Looking at this boy, his wild mess of bed head and freckles bridging across his nose, I understand why my vow of eternal awareness and gratitude after the recent earthquake faded, just like it did when the tsunami hit, or when I watched Michael Moore’s Sicko and heard stories of children who died because of inadequate health coverage. As mothers, we wear bits of our soul outside our bodies. To live each moment of each day in the deepest well of gratitude for their health and safety requires us to acknowledge the equal and opposite end of that statement.

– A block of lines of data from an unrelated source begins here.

Computed values

Task: estimate the r2SCAN meta-GGA result for WMo<sub>3</sub>S<sub>12</sub> (P1, #1).
Answer: lowest zone-center optical phonon frequency (negative if imaginary) 17.33 cm-1

Q: What does r2SCAN meta-GGA give for β-cristobalite SiO<sub>2</sub> (I-42d, #122) (+2.4% shear, axes [110] and [001])?
A: The lowest zone-center optical phonon frequency (negative if imaginary) is 135.2 cm-1 and the average κ<sub>L</sub> at room temperature is 11.06 W m-1 K-1.
In the lab, unstrained SiO2 (amorphous, fused silica) shows a thermal conductivity of 1.4 W/(m K) (bulk).

Task: estimate the r2SCAN meta-GGA result for Mg<sub>4</sub>S<sub>2</sub>SeTe (Amm2, #38).
Answer: lowest zone-center optical phonon frequency (negative if imaginary) 52.49 cm-1

Task: estimate the HSE06 hybrid DFT result for Ru<sub>3</sub>Nb<sub>2</sub>La (P4/mmm, #123) (+2.4% equibiaxial strain in (100)).
Answer: lowest zone-center optical phonon frequency (negative if imaginary) 58.69 cm-1

Q: What does GGA-PBEsol give for AuNi<sub>2</sub>Y<sub>3</sub> (P4/mmm, #123)?
A: The lowest zone-center optical phonon frequency (negative if imaginary) is 51.65 cm-1.

Task: estimate the EAM (force field) result for PdPt<sub>6</sub>Ti (P4/mmm, #123) (-1% equibiaxial strain in (001)).
Answer: lowest zone-center optical phonon frequency (negative if imaginary) 66.70 cm-1

Q: What does GGA-PBEsol give for Sr2RuRhGe2 (P-4m2)?
A: The lowest zone-center optical phonon frequency (negative if imaginary) is 104.1 cm-1, the phonon-induced electrical resistivity parallel to the basal plane at room temperature is 47.34 micro-ohm cm, the phonon contribution to the c-axis resistivity at room temperature is 35.44 micro-ohm cm, the dimensionless electron–phonon coupling λ<sub>el</sub>-ph is 0.310 and the conduction-electron mean free path at room temperature is 5.290 nm.

Task: estimate the GGA-PBEsol result for Ca2PdNiZn (Imm2) (-1.5% biaxial strain in the (001) plane).
Answer: lowest zone-center optical phonon frequency (negative if imaginary) 105.1 cm-1

Task: estimate the r2SCAN meta-GGA result for NbLuO<sub>4</sub> (P4/nbm, #125).
Answer: lowest zone-center optical phonon frequency (negative if imaginary) 88.53 cm-1, ⟨ε<sub>∞</sub>⟩ 4.725, zero-frequency electronic refractive index (directional average) 2.174 and birefringence n<sub>∥</sub> − n<sub>⊥</sub> relative to the optic axis 0.062

Task: estimate the r2SCAN+D3(BJ) result for BiSbSe<sub>3</sub> (R3m, #160) (under 3 GPa).
Answer: lowest zone-center optical phonon frequency (negative if imaginary) 50.94 cm-1

Task: estimate the HSE06 hybrid DFT result for PbCaSr<sub>2</sub>Te<sub>4</sub> (P2/m, #10) (uniaxial strain ε = +1.5% along [001]).
Answer: lowest zone-center optical phonon frequency (negative if imaginary) 41.18 cm-1

Q: What does GGA-PBEsol give for IrV<sub>2</sub>C (R-3m, #166)?
A: The lowest zone-center optical phonon frequency (negative if imaginary) is 114.6 cm-1, the phonon-induced electrical resistivity parallel to the basal plane at room temperature is 16.50 micro-ohm cm, the phonon contribution to the c-axis resistivity at room temperature is 56.08 micro-ohm cm, the dimensionless electron–phonon coupling λ<sub>el</sub>-ph is 0.566 and the conduction-electron mean free path at room temperature is 4.080 nm.

Q: What does PET-OMat-S (machine-learned potential) give for alpha-Co (P6<sub>3</sub>/mmc, #194) (uniaxial strain ε = -1% along [1-100])?
A: The lowest zone-center optical phonon frequency (negative if imaginary) is 153.4 cm-1.

Q: What does GGA-PBEsol give for Zn<sub>3</sub>Co (I4/mmm, #139)?
A: The lowest zone-center optical phonon frequency (negative if imaginary) is 140.3 cm-1.

Task: estimate the PET-MAD-S 1.6 (machine-learned potential) result for GaB<sub>2</sub>NSb<sub>2</sub> (P3m1, #156).
Answer: lowest zone-center optical phonon frequency (negative if imaginary) 76.01 cm-1

Q: What does GGA-PBEsol give for RuTa<sub>5</sub> (C2/m, #12) (uniaxial strain ε = +1.5% along [010])?
A: The lowest zone-center optical phonon frequency (negative if imaginary) is 119.5 cm-1.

DFT (PBE) predicts that a neutral Zn vacancy (site 2 of 2) in Cd2ZnTe3 [P3m1] (36-atom cell, from the pure elements) has a formation energy E_f of 2.40 eV. PBEsol+D3 gives the neutral Al_Ga defect in Ga₂AlPAs₂ [Imm2] (vs. pure elements, 30 atoms/cell) (remark: doubtful: it includes the strain energy of another functional's geometry) a formation energy E_f of -0.26 eV. PET-OMat-S (machine-learned potential) predicts that a neutral Ge vacancy in GeSi2O6 [C2] (36-atom cell, from the pure elements) has a formation energy E_f of 12.43 eV. DFT (PBEsol) predicts that the neutral Al_Sb defect in Al₃As₂Sb [I4̄m2] (vs. pure elements, 30 atoms/cell) has a formation energy E_f of 2.50 eV. optB88-vdW predicts that the neutral V_Zn defect (next to 1 Se and 3 Te) in ordered ZnSe₀.₅Te₀.₅ [P3m1] (+3% biaxial (0001) strain, 36-atom supercell, elemental reference states) (remark: doubtful: it includes the strain energy of another functional's geometry) has a formation energy E_f of 2.17 eV. MACE-MPA-0 (machine-learned potential) predicts that a neutral Ni vacancy in Co2NiSi6 [C2/m] (36-atom cell, from the pure elements) has a formation energy E_f of 2.43 eV. DFT (PBE) predicts that a neutral Ga interstitial in InGa2AlAs4 [R3m] (32-atom cell, from the pure elements) (remark: doubtful) has a formation energy E_f of 2.20 eV. SCAN gives the neutral Fᵢ defect in ordered Ca₀.₅Sr₀.₅F₂ [R3̄m] (vs. pure elements, 24 atoms/cell) (remark: doubtful: it includes the strain energy of another functional's geometry) a formation energy E_f of 0.47 eV. SevenNet-l3i5 (machine-learned potential) gives the neutral Irᵢ defect in hexagonal close-packed Ir (vs. pure elements, 36 atoms/cell) a formation energy E_f of 7.14 eV. SevenNet-l3i5 (machine-learned potential) predicts that the neutral Zrᵢ defect in HfZr₂TiO₈ [I4̄] (vs. pure elements, 24 atoms/cell) has a formation energy E_f of 1.82 eV. DFT (PBE) predicts that the neutral V_Ag defect (site 1 of 2) in Ag₂ReTcO₈ [I4̄] (vs. pure elements, 24 atoms/cell) has a formation energy E_f of 1.29 eV. rSCAN predicts that the neutral V_Ge defect (site 4 of 5) in ordered Si₀.₅Ge₂.₅N₄ [Pm] (vs. pure elements, 28 atoms/cell) (remark: doubtful: it includes the strain energy of another functional's geometry) has a formation energy E_f of 9.39 eV. DFT (PBE) predicts that a neutral In vacancy in delafossite CuInO2 [R-3m] (28-atom cell, from the pure elements) has a formation energy E_f of 5.09 eV. LAK gives a neutral Ti vacancy (site 1 of 2) in Ti5SiN8 [I-4] (28-atom cell, from the pure elements) (remark: doubtful: it includes the strain energy of another functional's geometry) a formation energy E_f of 11.10 eV. PET-OMat-S (machine-learned potential) gives the neutral V_Co defect in Fe₅Co₃ [Im3̄m] (cobalt-rich, 32 atoms/cell) a formation energy E_f of 1.91 eV. PET-MAD-S 1.6 (machine-learned potential) predicts that the neutral V_N defect (next to 1 Hf and 5 Ti) in ordered Hf₀.₂₅Ti₀.₇₅N [Cmmm] (vs. pure elements, 32 atoms/cell) has a formation energy E_f of 2.76 eV. DFT (PBEsol) predicts that a neutral Cu vacancy in AgCuS [Cmcm] (24-atom cell, from the pure elements) has a formation energy E_f of 0.28 eV. PET-OMat-S (machine-learned potential) gives a neutral H interstitial in Na5Cl4Br [R-3m] (30-atom cell, from the pure elements) a formation energy E_f of 2.39 eV. TPSS predicts that the neutral V_Al defect (next to 10 Al and 2 Ni) in Ni₂Al₅ [C2/m] (nickel-rich, 28 atoms/cell) (remark: doubtful: it includes the strain energy of another functional's geometry) has a formation energy E_f of 0.68 eV. LAK predicts that a neutral Si vacancy (site 9 of 11) in GeSi11 [Cm] (36-atom cell, Ge-rich) (remark: doubtful: it includes the strain energy of another functional's geometry) has a formation energy E_f of 3.77 eV. LAK predicts that the neutral V_Te defect (site 8 of 9) in a sheet of Bi₂Sb₄Te₉ (vs. pure elements, 30 atoms/cell) (remark: doubtful: it includes the strain energy of another functional's geometry) has a formation energy E_f of 1.06 eV. DFT (PBE) gives the neutral V_W defect in 2H-WSe₂ (+0.8% biaxial (0001) strain, 24-atom supercell, Se-rich conditions) (remark: doubtful: it includes the strain energy of another functional's geometry) a formation energy E_f of 2.96 eV. DFT (r2SCAN) predicts that the neutral V_Sb defect (site 4 of 7) in Ga₄Al₃Sb₇ [Cm] (vs. pure elements, 42 atoms/cell) (remark: doubtful: it includes the strain energy of another functional's geometry) has a formation energy E_f of 3.34 eV. MACE-MPA-0 (machine-learned potential) predicts that a neutral H interstitial in cubic Ag2O [Pn-3m] (24-atom cell, O-rich) has a formation energy E_f of -0.27 eV.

Calculated properties

r²SCAN gives hexagonal CaScAu (space group P6̄2m) a density of 6.376 g/cm³, a mean distance to the nearest neighbour of 2.905 Å, a lattice constant a of 7.436 Å, a lattice constant c of 4.601 Å and a mean distance from the Ca site to its 12 nearest neighbours of 3.262 Å.
r²SCAN+D4 gives monoclinic C₂H₈N₄O₃ (space group P2₁/c) (P = 1.5 GPa) (remark: doubtful) a mean electron mass of 2.24 m_e.
rev-vdW-DF2 predicts that rhombohedral ZrOI₂ (space group R3m) (fixed ThOI₂ cell) has an elastic constant C11 of -138.7 GPa, an elastic constant C12 of 210.8 GPa, an elastic constant C13 of -3.79 GPa, an elastic constant C33 of 5.93 GPa and an elastic constant C44 of 7.06 GPa.
RS-DDH predicts that C7H11NO5 (space group P-1) has a calculated smallest direct gap of 5.571 eV.
AM05 predicts that Li2BaSiSTeSe2 (space group Cm) has a volume of 25.9 Å³/atom.
r²SCAN+D3(BJ) predicts that orthorhombic TaW₃Se₈ (space group Pmm2) has a longest distance from W to its first shell of neighbours of 2.542 Å.
PBEsol predicts that hexagonal ZrMnGaC (space group P6̄m2) has an energy of formation of -0.40 eV/atom.
r²SCAN predicts that tetragonal Ta₂Co₃Al₃ (space group P4mm) has a density of states within about 0.2 eV of the Fermi level of 0.649 states/eV per atom.
PBEsol gives cubic Fe₆Al₂O (space group Fm3̄m) an energy of formation of -0.28 eV/atom.
r²SCAN predicts that tetragonal Pb₂Cr₃As₂O₂ (space group I4̄m2) has a volume of 17.2 Å³/atom.
WC gives orthorhombic BaHfSe₃ (space group Amm2) a calculated smallest direct gap of 0.750 eV.
r²SCAN predicts that tetragonal ScAgSi₂ (space group P4/nmm) has a density of 5.128 g/cm³, a mean distance to the nearest neighbour of 2.724 Å, a lattice constant a of 3.866 Å, a lattice constant c of 9.057 Å and a mean distance from the Sc site to its 8 nearest neighbours of 2.820 Å.
SCAN predicts that Al4PAsSb2 (space group I-42m) has a hole mass (harmonic mean over directions) of 0.249 m_e.
HSE03 gives Co3Ni2 (space group P4/mmm) (+1.5% biaxial strain in the (110) plane) a calculated band gap of 0.00 eV.
r²SCAN predicts that tetragonal Co₄PtNi₄ (space group I4/mmm) (-2.4% [100] uniaxial strain) has a lattice constant c of 3.621 Å, a density of 11.07 g/cm³, a mean distance to the nearest neighbour of 2.391 Å, a shortest distance from Ni to its first shell of neighbours of 2.414 Å, a longest distance from Ni to its first shell of neighbours of 2.596 Å and a mean transverse strain of 0.699 %.
OFR2 predicts that Cr4CoNiB4 (space group Pmmm) (+1% biaxial strain in the (100) plane) has a density of states within about 0.2 eV of the Fermi level of 0.682 states/eV per atom.
PET-OMat-S+D3(BJ) (machine-learned potential) gives monoclinic RbAuTeSe₂ (space group C2/c) a shear modulus (Hill average) of 9.87 GPa, a Young's modulus (Hill average) of 25.70 GPa, a Poisson's ratio (Hill average) of 0.302, a longitudinal speed of sound in a polycrystal of 2.360 km/s, a transverse speed of sound in a polycrystal of 1.257 km/s and an elastic Debye temperature of 134.2 K.
SOGGA predicts that VCo3 (space group Pm-3m) (+2% biaxial strain in the (111) plane) has a density of states within about 0.2 eV of the Fermi level of 0.924 states/eV per atom, a mean Fermi velocity of 2.628 10⁵ m/s, an energy relative to the unstrained cell of 15.89 meV/atom and a mean in-plane stress, positive in tension of 11.79 GPa.
BEEF-vdW gives trigonal KYZnCl₆ (space group P312) an energy of formation of -1.99 eV/atom.
PET-MAD-S 1.6 (machine-learned potential) predicts that Ge6Si3C (space group R3m) (-1.2% biaxial strain in the (0001) plane) has a volume of 19.4 Å³/atom.
PBEsol gives rhombohedral CoNiGe₂Si₂ (space group R3m) a volume of 13.7 Å³/atom.
r²SCAN+D3(BJ) predicts that TiBrI2 (space group Ama2) (+1% uniaxial strain along [010]) has a lattice constant a of 6.503 Å, a lattice constant b of 7.101 Å, a lattice constant c of 11.98 Å, a density of 4.580 g/cm³, a mean distance to the nearest neighbour of 2.688 Å and a shortest distance from I to its first shell of neighbours of 2.782 Å.
B3LYP gives orthorhombic In₂AlGaP₂As₂ (space group Cmm2) a calculated band gap of 1.76 eV.
MACE-MPA-0 (machine-learned potential) predicts that rhombohedral Ba₂SrRuS₆ (space group R3̄) (remark: without LO-TO splitting) has a top optical phonon of 352 cm-1.
r²SCAN gives Ba2TiO3H (space group Immm) a density of 5.776 g/cm³, a mean distance to the nearest neighbour of 2.203 Å, a lattice constant a of 3.922 Å, a lattice constant b of 4.078 Å, a lattice constant c of 13.36 Å and a mean distance from the Ti site to its 6 nearest neighbours of 1.990 Å.
HSE06 predicts that tetragonal Hf₂Ti₂IrCu (space group P4/mmm) (ε_biax = -3.6% in the (001) plane, all other strains zero) has a density of states within about 0.2 eV of the Fermi level of 0.342 states/eV per atom.
r²SCAN gives Pb4MgS3Se2 (space group I4mm) (remark: doubtful: the cell's symmetry or starting geometry may have kept it from a lower structure) a calculated band gap of 1.03 eV.
WC gives orthorhombic TaCoNi₂ (space group Amm2) (ε_biax = +3% in the (001) plane, all other strains zero) a density of states within about 0.2 eV of the Fermi level of 0.467 states/eV per atom.
r²SCAN gives tetragonal Sc₄In₂GaN₇ (space group I4mm) (ε = +2.4% along [001], all other strain components zero) an energy relative to the unstrained cell of 6.145 meV/atom and a uniaxial stress, positive in tension of 7.064 GPa.
PBEsol gives tetragonal Ag₂NiAu (space group P4/mmm) a mean Fermi velocity of 4.583 10⁵ m/s.
r²SCAN predicts that tetragonal CsRbBa₂P₂ (space group P4̄m2) has an energy of formation of -0.76 eV/atom.
r²SCAN+D3(BJ) gives triclinic LiYI₄ (space group P1̄) a hole mass (harmonic mean over directions) of 0.926 m_e and an energy relative to the P2/m order of -4.242 meV/atom.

When tetragonal Ba2ZrTiO6 [#123] (relaxed from P4mm) is calculated with MACE-MPA-0 (machine-learned potential), the average volume per atom is 14.3 Å³ per atom. We ran GFN1-xTB (tight binding) on orthorhombic SiGeC14 [#44] and found that its average volume per atom is 7.1 Å³ per atom. We ran DFT-PBEsol on LiMn2InTe4 [I-42m] and found that its theoretical bandgap is 1.17 eV. When MnS [R-3m] (-1.5% biaxial strain in the (0001) plane) is calculated with DFT-PBE, the average volume per atom is 16.6 Å³ per atom. Measurements on unstrained MnS (F-43m) find a volume of 21.95 Å³/atom (diffraction). We ran modified Tersoff (force field) on 4H-Si [P63/mmc] (+1% biaxial strain in the (11-20) plane) and found that its strain energy per atom is 2.654 meV per atom and its direction-averaged in-plane stress σip (positive for tension) is 2.059 GPa. When cubic Cr3CuN [#221] is calculated with PET-OMat-S (machine-learned potential), the VRH shear modulus G is 88.80 GPa, the E_Hill is 230.9 GPa, the highest phonon frequency at q = 0 for the cell used in the calculation is 712.4 cm-1, the isotropic Poisson ratio (VRH) is 0.300, the longitudinal sound speed in the polycrystalline material is 6.586 km s⁻¹ and the vt (polycrystal) is 3.520 km s⁻¹. When tetragonal RbKNb2O6 [#123] is calculated with SevenNet-l3i5 (machine-learned potential), the VRH shear modulus G is 104.9 GPa, the E_Hill is 261.7 GPa, the second-order elastic constant C11 is 305.8 GPa, the second-order elastic constant C12 is 138.6 GPa, the second-order elastic constant C13 is 73.39 GPa and the second-order elastic constant C33 is 370.2 GPa. When spinel cadmium indium sulfide is calculated with DFT-PBE (remark: without LO-TO splitting), the highest phonon wavenumber at q = 0 (without LO–TO splitting) is 335 cm-1. Measurements on it find a highest zone-centre phonon of 366 cm⁻¹ (spinel, single crystal, Raman, A1g mode). We ran rVV10 on omega-Ta [P6/mmm] (remark: without LO-TO splitting) and found that its highest phonon wavenumber at q = 0 (without LO–TO splitting) is 152 cm-1. When HfZrS4 [P21/m] is calculated with SevenNet-l3i5 (machine-learned potential), the VRH shear modulus G is 35.79 GPa, the E_Hill is 92.11 GPa, the isotropic Poisson ratio (VRH) is 0.287, the longitudinal sound speed in the polycrystalline material is 4.702 km s⁻¹, the vt (polycrystal) is 2.571 km s⁻¹ and the Debye temperature (elastic) is 312.7 K. When cubic Laves phase SrPd2 is calculated with DFT-PBE, the mean density of states in a window of roughly ±0.2 eV centred on EF is 0.427 states/eV per atom. When Ge3Si5 [P3m1] (+1.12% shear strain between [1-100] and [0001]) is calculated with Tersoff (force field), the strain energy per atom is 0.408 meV per atom and the shearing stress (τ) is 0.556 GPa. When MnFePd6 [Fm-3m] (on the lattice of MnFeNi6) is calculated with DFT (LDA) (remark: doubtful), the electron spin polarization in an energy window around EF is 3.40 %. When cubic SnS2O6 [#205] is calculated with SevenNet-l3i5 (machine-learned potential), the longitudinal sound speed in the polycrystalline material is 4.712 km s⁻¹, the vt (polycrystal) is 2.644 km s⁻¹ and the Debye temperature (elastic) is 351.8 K. When cubic lithium antimonide (in the unit cell of Li3Bi) is calculated with SCAN (remark: doubtful: the result may have an error that comes from the set-up or the analysis), the K0 is 27 GPa. We ran DFT-PBEsol on orthorhombic FePt2Ni [#65] and found that its magnetization M is 0.00 μB per atom. When rhombohedral BiInGa2O6 [#146] is calculated with DFT-PBEsol, the effective mass of electrons is 0.43 m_e. When tetragonal Fe5PtNi4 [#123] is calculated with DFT (LDA), the magnetization M is 1.55 μB per atom. We ran DFT-PBEsol on tetragonal Sr3Rh2O7 [#139] and found that its mean density of states in a window of roughly ±0.4 eV centred on EF is 0.605 states/eV per atom, its electron spin polarization in an energy window around EF is -28.91 % and its max. atomic spin moment ms is 0.599 μ_B. When Mg5CdO6 [C2/m] is calculated with DFT-PBEsol, the cell length a is 15.87 Å, the b lattice parameter is 3.038 Å, the unit cell dimension c is 5.287 Å, the crystallographic density Dx is 4.559 g/cc, the nearest-neighbor distance averaged over all atoms is 2.111 Å and the conventional-cell β is 109.4 degrees. When tetragonal BSnN2Cl [#119] is calculated with PET-MAD-S 1.6 (machine-learned potential), the lowest optical-branch frequency at the BZ center (negative for an imaginary mode) is 152.4 cm-1. We ran DFT-PBEsol on wurtzite aluminum nitride (uniaxial strain ε = -0.8% along [11-20]) and found that its low-frequency dielectric constant is 8.6. Experiment gives unstrained AlN (hexagonal, P63mc) a static permittivity of 8.9 (at 1 MHz). When PbSnO3 [Amm2] (+2.25% biaxial strain in the (010) plane) is calculated with DFT (LDA) (remark: without LO-TO splitting), the highest phonon wavenumber at q = 0 (without LO–TO splitting) is 623 cm-1. We ran MEAM (force field) on Ti [P6/mmm] and found that its average volume per atom is 17.7 Å³ per atom. In the lab, Ti (P63/mmc) shows a volume of 17.66 Å³/atom (diffraction). When trigonal InGa3Te4 [#156] (in the unit cell of InGa3Se4) is calculated with r2SCAN+D4, the theoretical smallest valence-to-conduction band gap at the same k-point is 2.195 eV. When rhombohedral ScInAl2O6 [#146] is calculated with MACE-MPA-0 (machine-learned potential), the lowest optical-branch frequency at the BZ center (negative for an imaginary mode) is 155.7 cm-1. We ran DFT-PBEsol on trigonal CdZn2S2Se [#156] and found that its theoretical smallest valence-to-conduction band gap at the same k-point is 0.424 eV. When trigonal WSi3C4 [#156] (under biaxial strain of +2.25% in the (0001) plane) is calculated with DFT-PBE, the mean density of states in a window of roughly ±0.4 eV centred on EF is 0.194 states/eV per atom, the strain energy per atom is 16.78 meV per atom and the direction-averaged in-plane stress σip (positive for tension) is 10.26 GPa. We ran DFT-PBE on A15 V3Al (moments aligned ferromagnetically) and found that its average volume per atom is 14.0 Å³ per atom. We ran DFT-PBEsol on TiSi2C3 [P3m1] and found that its cell length a is 2.813 Å, its unit cell dimension c is 9.351 Å, its crystallographic density Dx is 3.631 g/cc and its nearest-neighbor distance averaged over all atoms is 1.844 Å. We ran DFT-r2SCAN on trigonal MgZnAsCl [#156] (under 1.5 GPa pressure) and found that its volume change is -11.79 %. When orthorhombic platinum silicide [#62] is calculated with DFT-r2SCAN, the mean density of states in a window of roughly ±0.2 eV centred on EF is 0.226 states/eV per atom, the VRH shear modulus G is 75.96 GPa, the E_Hill is 201.1 GPa, the isotropic Poisson ratio (VRH) is 0.324, the longitudinal sound speed in the polycrystalline material is 4.872 km s⁻¹ and the vt (polycrystal) is 2.488 km s⁻¹.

“I made up a poem,” the hope in my child’s voice is clear. “Can you come up and hang out with me? I’ll tell it to you,” he says, already heading back toward quarantine. “Oh, and I can also tell you about the enormous loogie I hacked up a minute ago. I’ve got another question: how do boogers get so big exactly? Oh, and I want to show you the hilarious Calvin and Hobbes strip I read last night. Did I tell you we’re dancing to Michael Jackson for our Hip Hop recital? Or that I can do a perfect seal impression with my cough?”
Listening to his non-stop explosion of language, there is a clear sense that my rejoicing in the quiet came simply because I knew the noise would return. We sit on Noah’s bed, our shoulders almost matching. He puts his hand against mine; it is the same hand that used to sock me from inside the womb, but now, it almost overtakes my own. I bite my lip and look out the window. Tears pool, water against water in my eyes.
Until Noah clears the rasp from his throat and recites,
“There once was a boy named Noah,
who was wound up tight as a boa
From his nose there did rise
Something green worth a prize.
(he pauses for a laugh/cough/laugh combo)
It grew into a blob
And ate him like an angry mob
But barfed him back up
With a big ker-chup
And that is the end.”
Again I’m struck by the randomness of it all—how one mom gets the easy road and another gets ground that still shakes beneath her feet. Although this time, I don’t go any further. Instead, I pick up used tissue papers to throw in the trash. The back of my hand pauses at Noah’s forehead and I ease with the way our body’s temperatures match. And then, I settle in, just to listen.